My favourite of the sub-arcs has the interdimensional whale. Keiichi’s motor club seniors are going away for a time and need him to look after a couple of boxes of expensive parts. A couple of boxes ends up being a garage full. Since temples don’t have garages, they store it all in lounge room, but now they can’t use the lounge! Skuld has the idea to build a device that can create a TARDIS effect – “It’s bigger on the inside.” The intention is to expand the interior of the lounge room without affecting its exterior volume. However, the device doesn’t operate as planned and expands the room to infinity. They have no idea where their things are in this space. A creature called Schrodinger’s Whale soon appears before them, and it can navigate the space with ease as a being of negative dimensions. It’s an interesting concept clearly inspired by Star Trek (they are watching The Next Generation on TV before meeting it). I like those arcs that explore a mysterious concept. But no matter how much I like these, the total absence of main plot is nothing but infuriating.

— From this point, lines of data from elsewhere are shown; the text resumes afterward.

Relaxed structures from a DFT study of the etch step *IrCl2 + *Cl → IrCl3(g) (the Ir is an adatom, and takes Cl from the terrace) on Ir(111) with 5.9 Cl per nm² on its terrace

They can include metastable forms and reference structures, such as a clean host or a free molecule. Learned potentials proposed many of the starting structures, and made any amorphous part.

A slab (Cl8Ir65), relaxed in r2SCAN+rVV10 with the first 32 atoms held:
73
Lattice="10.8437 0 0 -5.4218 9.3909 0 0 0 22.5" pbc="T T F"
Ir 0 1.565 6
Ir 2.711 1.565 6
Ir 5.422 1.565 6
Ir 8.133 1.565 6
Ir -1.355 3.913 6
Ir 1.355 3.913 6
Ir 4.066 3.913 6
Ir 6.777 3.913 6
Ir -2.711 6.261 6
Ir 0 6.261 6
Ir 2.711 6.261 6
Ir 5.422 6.261 6
Ir -4.066 8.608 6
Ir -1.355 8.608 6
Ir 1.355 8.608 6
Ir 4.066 8.608 6
Ir 1.355 0.783 8.213
Ir 4.066 0.783 8.213
Ir 6.777 0.783 8.213
Ir 9.488 0.783 8.213
Ir 0 3.13 8.213
Ir 2.711 3.13 8.213
Ir 5.422 3.13 8.213
Ir 8.133 3.13 8.213
Ir -1.356 5.478 8.213
Ir 1.355 5.478 8.213
Ir 4.066 5.478 8.213
Ir 6.777 5.478 8.213
Ir -2.711 7.826 8.213
Ir 0 7.826 8.213
Ir 2.711 7.826 8.213
Ir 5.422 7.826 8.213
Ir 4.061 2.333 10.45
Ir 9.48 2.333 10.44
Ir 1.353 2.358 10.379
Ir 6.771 2.372 10.401
Ir -2.695 4.694 10.399
Ir -0.005 4.687 10.436
Ir 2.714 4.692 10.371
Ir 5.411 4.691 10.391
Ir 4.081 7.026 10.419
Ir -4.065 7.068 10.4
Ir 1.36 7.057 10.432
Ir -2.703 9.387 10.39
Ir -0.013 9.378 10.399
Ir 2.714 9.386 10.395
Ir 5.407 9.387 10.395
Ir -1.353 7.025 10.454
Ir -4.072 8.595 12.548
Ir -0.016 1.573 12.556
Ir 2.721 1.563 12.56
Ir 5.405 1.578 12.571
Ir 8.142 1.564 12.563
Ir -1.359 3.883 12.637
Ir 1.347 3.9 12.566
Ir 6.766 3.893 12.558
Ir -2.701 6.264 12.574
Ir -0.006 6.263 12.63
Ir 2.723 6.274 12.554
Ir 5.416 6.265 12.562
Ir -1.366 8.601 12.642
Ir 1.354 8.591 12.559
Ir 4.062 8.58 12.625
Ir 4.051 3.9 12.669
Cl 6.77 0.814 14.472
Cl 1.316 0.887 14.462
Cl 6.78 5.533 14.479
Ir 2.344 4.943 14.616
Cl -1.438 3.519 14.925
Cl 4.075 8.36 14.939
Cl 0.497 6.189 15.018
Cl -1.494 8.583 14.957
Cl 4.074 3.652 15.273

A slab (Cl8Ir65), relaxed in r2SCAN+rVV10 with the first 32 atoms held:
73
Lattice="10.8437 0 0 -5.4218 9.3909 0 0 0 22.5" pbc="T T F"
Ir 0 1.565 6
Ir 2.711 1.565 6
Ir 5.422 1.565 6
Ir 8.133 1.565 6
Ir -1.355 3.913 6
Ir 1.355 3.913 6
Ir 4.066 3.913 6
Ir 6.777 3.913 6
Ir -2.711 6.261 6
Ir 0 6.261 6
Ir 2.711 6.261 6
Ir 5.422 6.261 6
Ir -4.066 8.608 6
Ir -1.355 8.608 6
Ir 1.355 8.608 6
Ir 4.066 8.608 6
Ir 1.355 0.783 8.213
Ir 4.066 0.783 8.213
Ir 6.777 0.783 8.213
Ir 9.488 0.783 8.213
Ir 0 3.13 8.213
Ir 2.711 3.13 8.213
Ir 5.422 3.13 8.213
Ir 8.133 3.13 8.213
Ir -1.356 5.478 8.213
Ir 1.355 5.478 8.213
Ir 4.066 5.478 8.213
Ir 6.777 5.478 8.213
Ir -2.711 7.826 8.213
Ir 0 7.826 8.213
Ir 2.711 7.826 8.213
Ir 5.422 7.826 8.213
Ir 2.716 0.011 10.38
Ir 8.125 0.008 10.4
Ir 4.072 2.345 10.371
Ir 9.478 2.339 10.39
Ir 1.356 2.352 10.379
Ir -2.697 4.68 10.406
Ir 0.001 4.703 10.389
Ir 2.682 4.707 10.448
Ir 5.42 4.677 10.375
Ir -1.366 7.035 10.432
Ir 1.341 7.043 10.4
Ir 4.083 7.036 10.402
Ir -4.063 7.05 10.372
Ir 10.833 0 10.458
Ir 6.768 2.341 10.462
Ir -0.001 9.385 10.469
Ir 2.657 1.55 12.545
Ir -1.357 3.913 12.547
Ir -2.698 6.235 12.537
Ir -0.01 1.538 12.572
Ir 8.128 1.563 12.641
Ir 6.772 3.902 12.569
Ir 4.077 4.003 12.556
Ir -0.008 6.27 12.635
Ir 2.717 6.258 12.578
Ir 5.425 6.266 12.555
Ir -4.061 8.634 12.595
Ir -1.384 8.619 12.595
Ir 1.331 8.617 12.572
Ir 4.099 8.611 12.584
Ir 5.419 1.554 12.703
Ir 1.431 3.929 12.699
Cl -0.027 3.133 14.439
Ir 3.362 2.811 14.54
Cl 6.702 5.38 14.521
Cl 2.778 7.769 14.48
Cl -2.76 8.539 14.646
Cl -0.118 6.308 14.946
Cl 8.249 1.575 14.961
Cl 5.203 1.622 15.117
Cl 2.588 3.538 16.495

A slab (Cl8Ir65), relaxed in r2SCAN+rVV10 with the first 32 atoms held:
73
Lattice="10.8437 0 0 -5.4218 9.3909 0 0 0 22.5" pbc="T T F"
Ir 0 1.565 6
Ir 2.711 1.565 6
Ir 5.422 1.565 6
Ir 8.133 1.565 6
Ir -1.355 3.913 6
Ir 1.355 3.913 6
Ir 4.066 3.913 6
Ir 6.777 3.913 6
Ir -2.711 6.261 6
Ir 0 6.261 6
Ir 2.711 6.261 6
Ir 5.422 6.261 6
Ir -4.066 8.608 6
Ir -1.355 8.608 6
Ir 1.355 8.608 6
Ir 4.066 8.608 6
Ir 1.355 0.783 8.213
Ir 4.066 0.783 8.213
Ir 6.777 0.783 8.213
Ir 9.488 0.783 8.213
Ir 0 3.13 8.213
Ir 2.711 3.13 8.213
Ir 5.422 3.13 8.213
Ir 8.133 3.13 8.213
Ir -1.356 5.478 8.213
Ir 1.355 5.478 8.213
Ir 4.066 5.478 8.213
Ir 6.777 5.478 8.213
Ir -2.711 7.826 8.213
Ir 0 7.826 8.213
Ir 2.711 7.826 8.213
Ir 5.422 7.826 8.213
Ir -0.002 0.005 10.369
Ir 8.124 0.002 10.407
Ir 4.073 2.341 10.395
Ir -1.359 2.355 10.376
Ir 1.358 2.35 10.448
Ir 0.01 4.691 10.355
Ir 2.706 4.697 10.438
Ir 5.421 4.7 10.413
Ir 8.134 4.689 10.374
Ir -4.054 7.043 10.37
Ir -1.363 7.045 10.438
Ir 1.333 7.046 10.389
Ir 4.058 7.043 10.361
Ir -2.705 9.382 10.433
Ir 5.419 0.01 10.483
Ir 6.77 2.345 10.467
Ir -1.323 3.908 12.501
Ir -0.002 6.219 12.545
Ir 5.406 6.258 12.539
Ir 4.068 8.614 12.497
Ir 2.624 1.494 12.587
Ir -0.02 1.571 12.599
Ir 8.146 1.574 12.595
Ir 6.793 3.928 12.592
Ir 4.086 4.03 12.582
Ir -2.71 6.227 12.568
Ir 2.699 6.281 12.593
Ir -4.052 8.608 12.562
Ir -1.372 8.582 12.644
Ir 1.349 8.596 12.6
Ir 5.442 1.576 12.717
Ir 1.419 3.872 12.752
Ir 3.493 2.69 14.516
Cl 5.565 7.782 14.494
Cl 9.452 1.548 14.647
Cl 0.16 4.817 14.58
Cl 7.49 4.981 14.642
Cl 2.145 7.555 14.631
Cl -1.546 8.317 14.934
Cl 5.526 1.792 15.121
Cl 2.579 3.223 16.47

A slab (Cl8Ir65), relaxed in r2SCAN+rVV10 with the first 32 atoms held:
73
Lattice="10.8437 0 0 -5.4218 9.3909 0 0 0 25" pbc="T T F"
Ir 0 1.565 6
Ir 2.711 1.565 6
Ir 5.422 1.565 6
Ir 8.133 1.565 6
Ir -1.355 3.913 6
Ir 1.355 3.913 6
Ir 4.066 3.913 6
Ir 6.777 3.913 6
Ir -2.711 6.261 6
Ir 0 6.261 6
Ir 2.711 6.261 6
Ir 5.422 6.261 6
Ir -4.066 8.608 6
Ir -1.355 8.608 6
Ir 1.355 8.608 6
Ir 4.066 8.608 6
Ir 1.355 0.783 8.213
Ir 4.066 0.783 8.213
Ir 6.777 0.783 8.213
Ir 9.488 0.783 8.213
Ir 0 3.13 8.213
Ir 2.711 3.13 8.213
Ir 5.422 3.13 8.213
Ir 8.133 3.13 8.213
Ir -1.356 5.478 8.213
Ir 1.355 5.478 8.213
Ir 4.066 5.478 8.213
Ir 6.777 5.478 8.213
Ir -2.711 7.826 8.213
Ir 0 7.826 8.213
Ir 2.711 7.826 8.213
Ir 5.422 7.826 8.213
Ir -0.001 0.006 10.369
Ir 8.124 0.002 10.407
Ir 4.073 2.341 10.395
Ir -1.36 2.355 10.376
Ir 1.358 2.35 10.448
Ir 0.01 4.691 10.355
Ir 2.707 4.697 10.438
Ir 5.422 4.7 10.414
Ir 8.133 4.69 10.374
Ir -4.054 7.043 10.37
Ir -1.363 7.045 10.438
Ir 1.333 7.047 10.39
Ir 4.058 7.043 10.361
Ir -2.705 9.382 10.433
Ir 5.418 0.01 10.483
Ir 6.77 2.345 10.467
Ir -1.324 3.908 12.501
Ir -0.002 6.219 12.544
Ir 5.406 6.258 12.54
Ir 4.068 8.614 12.497
Ir 2.624 1.495 12.587
Ir -0.02 1.571 12.599
Ir 8.146 1.574 12.595
Ir 6.794 3.928 12.593
Ir 4.085 4.029 12.582
Ir -2.709 6.226 12.569
Ir 2.7 6.281 12.593
Ir -4.053 8.608 12.563
Ir -1.372 8.582 12.644
Ir 1.349 8.596 12.601
Ir 5.441 1.576 12.718
Ir 1.417 3.872 12.75
Ir 3.496 2.686 14.518
Cl 5.567 7.779 14.495
Cl 9.455 1.546 14.646
Cl 0.159 4.818 14.579
Cl 7.492 4.981 14.644
Cl 2.146 7.555 14.631
Cl -1.547 8.32 14.933
Cl 5.529 1.793 15.121
Cl 2.576 3.218 16.468

A slab (Cl5Ir64), relaxed in r2SCAN+rVV10 with the first 32 atoms held:
69
Lattice="10.8437 0 0 -5.4218 9.3909 0 0 0 25" pbc="T T F"
Ir 0 1.565 6
Ir 2.711 1.565 6
Ir 5.422 1.565 6
Ir 8.133 1.565 6
Ir -1.355 3.913 6
Ir 1.355 3.913 6
Ir 4.066 3.913 6
Ir 6.777 3.913 6
Ir -2.711 6.261 6
Ir 0 6.261 6
Ir 2.711 6.261 6
Ir 5.422 6.261 6
Ir -4.066 8.608 6
Ir -1.355 8.608 6
Ir 1.355 8.608 6
Ir 4.066 8.608 6
Ir 1.355 0.783 8.213
Ir 4.066 0.783 8.213
Ir 6.777 0.783 8.213
Ir 9.488 0.783 8.213
Ir 0 3.13 8.213
Ir 2.711 3.13 8.213
Ir 5.422 3.13 8.213
Ir 8.133 3.13 8.213
Ir -1.356 5.478 8.213
Ir 1.355 5.478 8.213
Ir 4.066 5.478 8.213
Ir 6.777 5.478 8.213
Ir -2.711 7.826 8.213
Ir 0 7.826 8.213
Ir 2.711 7.826 8.213
Ir 5.422 7.826 8.213
Ir -0.001 0.003 10.383
Ir 8.131 -0.001 10.423
Ir 1.339 2.336 10.406
Ir 4.066 2.344 10.384
Ir -1.358 2.352 10.375
Ir 6.787 2.355 10.44
Ir -0.007 4.701 10.376
Ir 2.708 4.714 10.405
Ir 5.425 4.711 10.419
Ir 8.129 4.697 10.375
Ir -4.058 7.042 10.388
Ir 1.345 7.047 10.375
Ir 4.063 7.042 10.38
Ir -1.374 7.056 10.435
Ir -2.721 9.379 10.434
Ir 0.001 9.381 10.439
Ir -1.316 3.929 12.523
Ir -0.006 6.228 12.536
Ir 4.07 8.609 12.518
Ir 0.009 1.608 12.607
Ir 2.709 1.589 12.562
Ir 5.413 1.585 12.566
Ir 8.132 1.58 12.602
Ir 1.37 3.906 12.558
Ir 4.051 3.898 12.562
Ir 6.764 3.904 12.615
Ir -2.696 6.229 12.593
Ir 2.675 6.227 12.605
Ir 5.391 6.232 12.559
Ir -4.046 8.628 12.576
Ir -1.363 8.623 12.634
Ir 1.344 8.593 12.597
Cl 5.475 7.805 14.481
Cl 9.457 1.625 14.641
Cl 7.609 4.975 14.632
Cl 1.975 7.418 14.63
Cl -1.438 8.66 14.943

A slab (Cl5Ir64), relaxed in r2SCAN+rVV10 with the first 32 atoms held:
69
Lattice="10.8437 0 0 -5.4218 9.3909 0 0 0 25" pbc="T T F"
Ir 0 1.565 6
Ir 2.711 1.565 6
Ir 5.422 1.565 6
Ir 8.133 1.565 6
Ir -1.355 3.913 6
Ir 1.355 3.913 6
Ir 4.066 3.913 6
Ir 6.777 3.913 6
Ir -2.711 6.261 6
Ir 0 6.261 6
Ir 2.711 6.261 6
Ir 5.422 6.261 6
Ir -4.066 8.608 6
Ir -1.355 8.608 6
Ir 1.355 8.608 6
Ir 4.066 8.608 6
Ir 1.355 0.783 8.213
Ir 4.066 0.783 8.213
Ir 6.777 0.783 8.213
Ir 9.488 0.783 8.213
Ir 0 3.13 8.213
Ir 2.711 3.13 8.213
Ir 5.422 3.13 8.213
Ir 8.133 3.13 8.213
Ir -1.356 5.478 8.213
Ir 1.355 5.478 8.213
Ir 4.066 5.478 8.213
Ir 6.777 5.478 8.213
Ir -2.711 7.826 8.213
Ir 0 7.826 8.213
Ir 2.711 7.826 8.213
Ir 5.422 7.826 8.213
Ir 4.064 2.349 10.379
Ir 9.484 2.35 10.378
Ir 1.356 2.351 10.376
Ir 6.778 2.352 10.376
Ir -2.714 4.705 10.407
Ir 2.708 4.694 10.376
Ir -4.058 7.039 10.412
Ir -1.366 7.04 10.407
Ir 1.352 7.046 10.377
Ir 4.067 7.048 10.375
Ir -0.003 9.388 10.376
Ir 5.418 9.389 10.375
Ir 2.704 0.003 10.48
Ir 8.126 0.004 10.466
Ir -0.007 4.7 10.479
Ir 5.416 4.7 10.48
Ir 0.003 1.567 12.539
Ir 5.419 1.567 12.539
Ir 2.71 6.257 12.539
Ir 2.71 1.545 12.595
Ir 8.132 1.538 12.588
Ir -1.327 3.907 12.587
Ir 1.337 3.924 12.589
Ir 4.083 3.924 12.596
Ir 6.747 3.907 12.584
Ir 0.019 6.238 12.587
Ir 5.401 6.24 12.587
Ir -2.711 6.26 12.642
Ir -4.058 8.637 12.587
Ir -1.365 8.638 12.584
Ir 1.379 8.622 12.588
Ir 4.041 8.623 12.584
Cl 8.135 3.049 14.503
Cl 2.713 3.129 14.529
Cl 0.071 7.864 14.503
Cl 5.349 7.868 14.503
Cl -2.713 6.26 14.966

A slab (Cl5Ir64), relaxed in r2SCAN+rVV10 with the first 32 atoms held:
69
Lattice="10.8437 0 0 -5.4218 9.3909 0 0 0 25" pbc="T T F"
Ir 0 1.565 6
Ir 2.711 1.565 6
Ir 5.422 1.565 6
Ir 8.133 1.565 6
Ir -1.355 3.913 6
Ir 1.355 3.913 6
Ir 4.066 3.913 6
Ir 6.777 3.913 6
Ir -2.711 6.261 6
Ir 0 6.261 6
Ir 2.711 6.261 6
Ir 5.422 6.261 6
Ir -4.066 8.608 6
Ir -1.355 8.608 6
Ir 1.355 8.608 6
Ir 4.066 8.608 6
Ir 1.355 0.783 8.213
Ir 4.066 0.783 8.213
Ir 6.777 0.783 8.213
Ir 9.488 0.783 8.213
Ir 0 3.13 8.213
Ir 2.711 3.13 8.213
Ir 5.422 3.13 8.213
Ir 8.133 3.13 8.213
Ir -1.356 5.478 8.213
Ir 1.355 5.478 8.213
Ir 4.066 5.478 8.213
Ir 6.777 5.478 8.213
Ir -2.711 7.826 8.213
Ir 0 7.826 8.213
Ir 2.711 7.826 8.213
Ir 5.422 7.826 8.213
Ir -0.009 0.015 10.416
Ir 5.421 0 10.375
Ir 8.129 0.001 10.373
Ir 1.372 2.337 10.402
Ir 4.072 2.35 10.371
Ir 9.477 2.344 10.386
Ir -2.69 4.684 10.423
Ir -0.003 4.706 10.386
Ir 2.693 4.695 10.416
Ir 5.424 4.7 10.381
Ir 1.352 7.046 10.373
Ir 6.774 7.039 10.381
Ir -2.709 9.384 10.372
Ir 6.769 2.358 10.476
Ir -1.369 7.045 10.476
Ir 4.069 7.042 10.474
Ir 4.061 3.919 12.547
Ir -4.074 8.61 12.547
Ir 1.34 8.617 12.512
Ir 0.03 1.541 12.557
Ir 8.113 1.543 12.604
Ir 2.709 1.566 12.56
Ir 5.432 1.589 12.591
Ir -1.365 3.918 12.575
Ir 1.391 3.899 12.557
Ir 6.772 3.889 12.598
Ir -2.693 6.277 12.599
Ir 0.009 6.289 12.604
Ir 2.706 6.261 12.615
Ir 5.398 6.275 12.591
Ir -1.371 8.588 12.59
Ir 4.063 8.613 12.615
Cl 4.08 0.776 14.531
Cl 0.006 3.124 14.495
Cl 6.777 5.481 14.533
Cl 8.688 0.309 14.661
Cl 1.363 6.404 14.661

A slab (Cl8Ir65), relaxed in r2SCAN+rVV10 with the first 32 atoms held:
73
Lattice="10.8437 0 0 -5.4218 9.3909 0 0 0 25" pbc="T T F"
Ir 0 1.565 6
Ir 2.711 1.565 6
Ir 5.422 1.565 6
Ir 8.133 1.565 6
Ir -1.355 3.913 6
Ir 1.355 3.913 6
Ir 4.066 3.913 6
Ir 6.777 3.913 6
Ir -2.711 6.261 6
Ir 0 6.261 6
Ir 2.711 6.261 6
Ir 5.422 6.261 6
Ir -4.066 8.608 6
Ir -1.355 8.608 6
Ir 1.355 8.608 6
Ir 4.066 8.608 6
Ir 1.355 0.783 8.213
Ir 4.066 0.783 8.213
Ir 6.777 0.783 8.213
Ir 9.488 0.783 8.213
Ir 0 3.13 8.213
Ir 2.711 3.13 8.213
Ir 5.422 3.13 8.213
Ir 8.133 3.13 8.213
Ir -1.356 5.478 8.213
Ir 1.355 5.478 8.213
Ir 4.066 5.478 8.213
Ir 6.777 5.478 8.213
Ir -2.711 7.826 8.213
Ir 0 7.826 8.213
Ir 2.711 7.826 8.213
Ir 5.422 7.826 8.213
Ir -0.001 0 10.37
Ir 2.704 0.009 10.361
Ir -1.353 2.349 10.384
Ir 4.069 2.35 10.44
Ir 1.358 2.352 10.444
Ir 6.77 2.352 10.364
Ir -2.705 4.712 10.383
Ir 2.713 4.694 10.413
Ir 5.421 4.693 10.439
Ir -1.359 7.045 10.438
Ir 4.065 7.039 10.444
Ir 6.766 7.045 10.361
Ir -0.011 9.377 10.383
Ir 2.711 9.388 10.384
Ir 0.004 4.688 10.456
Ir 1.364 7.044 10.456
Ir 8.141 1.56 12.49
Ir -4.08 8.616 12.492
Ir 0.008 1.567 12.593
Ir 2.699 1.56 12.59
Ir 5.435 1.559 12.561
Ir -1.358 3.921 12.585
Ir 4.096 3.896 12.611
Ir 6.789 3.904 12.561
Ir -2.745 6.289 12.569
Ir -0.033 6.28 12.61
Ir 5.421 6.274 12.59
Ir -1.397 8.624 12.569
Ir 1.347 8.606 12.585
Ir 4.069 8.601 12.593
Ir 1.329 3.908 12.678
Ir 2.702 6.285 12.678
Cl 3.116 0.289 14.62
Cl 10.144 0.404 14.63
Cl 6.462 0.544 14.578
Cl 8.182 3.523 14.578
Cl 6.728 6.547 14.621
Ir 2.016 5.095 14.827
Cl 4.021 3.938 14.959
Cl 0.005 6.257 14.965
Cl 2.008 5.098 17.084

A slab (Cl8Ir65), relaxed in r2SCAN+rVV10 with the first 32 atoms held:
73
Lattice="10.8437 0 0 -5.4218 9.3909 0 0 0 25" pbc="T T F"
Ir 0 1.565 6
Ir 2.711 1.565 6
Ir 5.422 1.565 6
Ir 8.133 1.565 6
Ir -1.355 3.913 6
Ir 1.355 3.913 6
Ir 4.066 3.913 6
Ir 6.777 3.913 6
Ir -2.711 6.261 6
Ir 0 6.261 6
Ir 2.711 6.261 6
Ir 5.422 6.261 6
Ir -4.066 8.608 6
Ir -1.355 8.608 6
Ir 1.355 8.608 6
Ir 4.066 8.608 6
Ir 1.355 0.783 8.213
Ir 4.066 0.783 8.213
Ir 6.777 0.783 8.213
Ir 9.488 0.783 8.213
Ir 0 3.13 8.213
Ir 2.711 3.13 8.213
Ir 5.422 3.13 8.213
Ir 8.133 3.13 8.213
Ir -1.356 5.478 8.213
Ir 1.355 5.478 8.213
Ir 4.066 5.478 8.213
Ir 6.777 5.478 8.213
Ir -2.711 7.826 8.213
Ir 0 7.826 8.213
Ir 2.711 7.826 8.213
Ir 5.422 7.826 8.213
Ir 2.708 0.006 10.365
Ir 8.127 0.004 10.423
Ir 10.839 0.002 10.368
Ir -1.345 2.349 10.377
Ir 1.36 2.349 10.44
Ir 6.768 2.346 10.356
Ir 4.051 2.361 10.4
Ir -2.705 4.71 10.379
Ir 2.706 4.7 10.409
Ir 5.42 4.697 10.427
Ir 4.061 7.043 10.444
Ir 6.771 7.046 10.363
Ir -1.358 7.05 10.448
Ir 0 9.374 10.399
Ir -0.001 4.689 10.452
Ir 1.359 7.044 10.461
Ir 5.432 1.578 12.515
Ir 8.113 1.565 12.53
Ir 6.762 3.896 12.54
Ir -4.076 8.614 12.493
Ir 0.013 1.563 12.588
Ir 2.703 1.561 12.586
Ir -1.35 3.917 12.568
Ir 4.09 3.902 12.605
Ir -2.745 6.282 12.578
Ir -0.039 6.274 12.614
Ir 5.426 6.275 12.587
Ir -1.38 8.63 12.581
Ir 1.358 8.633 12.63
Ir 4.074 8.604 12.589
Ir 1.335 3.903 12.671
Ir 2.7 6.275 12.676
Cl 8.134 3.162 14.492
Cl 10.322 0.325 14.62
Cl 3.355 0.395 14.617
Cl 6.78 6.431 14.634
Ir 1.979 5.073 14.825
Cl 1.38 9.081 14.897
Cl 4.019 3.978 14.954
Cl -0.096 6.106 14.958
Cl 1.948 5.015 17.079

Why didn’t they make more use of Heaven as a location? There is so much one could do on another world of immortal beings that blends Norse mythology with technology. The movie had more of Heaven than the manga series did before the final arc. So much untapped potential lay wasted.

So, after all these volumes, I reached the final arc that sends Keiichi and the three goddesses into Heaven for a series of trials that will put Keiichi and Belldandy’s relationship to the ultimate test. It is a good arc, ending in a lovely conclusion, except for one moronic detail. There is a canonical explanation for the lack of relationship progression. I kid you not, magic prevented development. That has to be the worst defence put forth by any author in the history of literature. Other than that, it’s a fine end.

I got my closure. I simply wish the journey there had been better.

Art – High

Story – Medium

Recommendation: I can only recommend the Oh! My Goddess manga in full to fans of the anime that want closure. For the uninitiated to the franchise, the first season of the anime followed by the movie is the best experience, ending with volumes 39 to 48 of the manga should you want that final tie of the ribbon.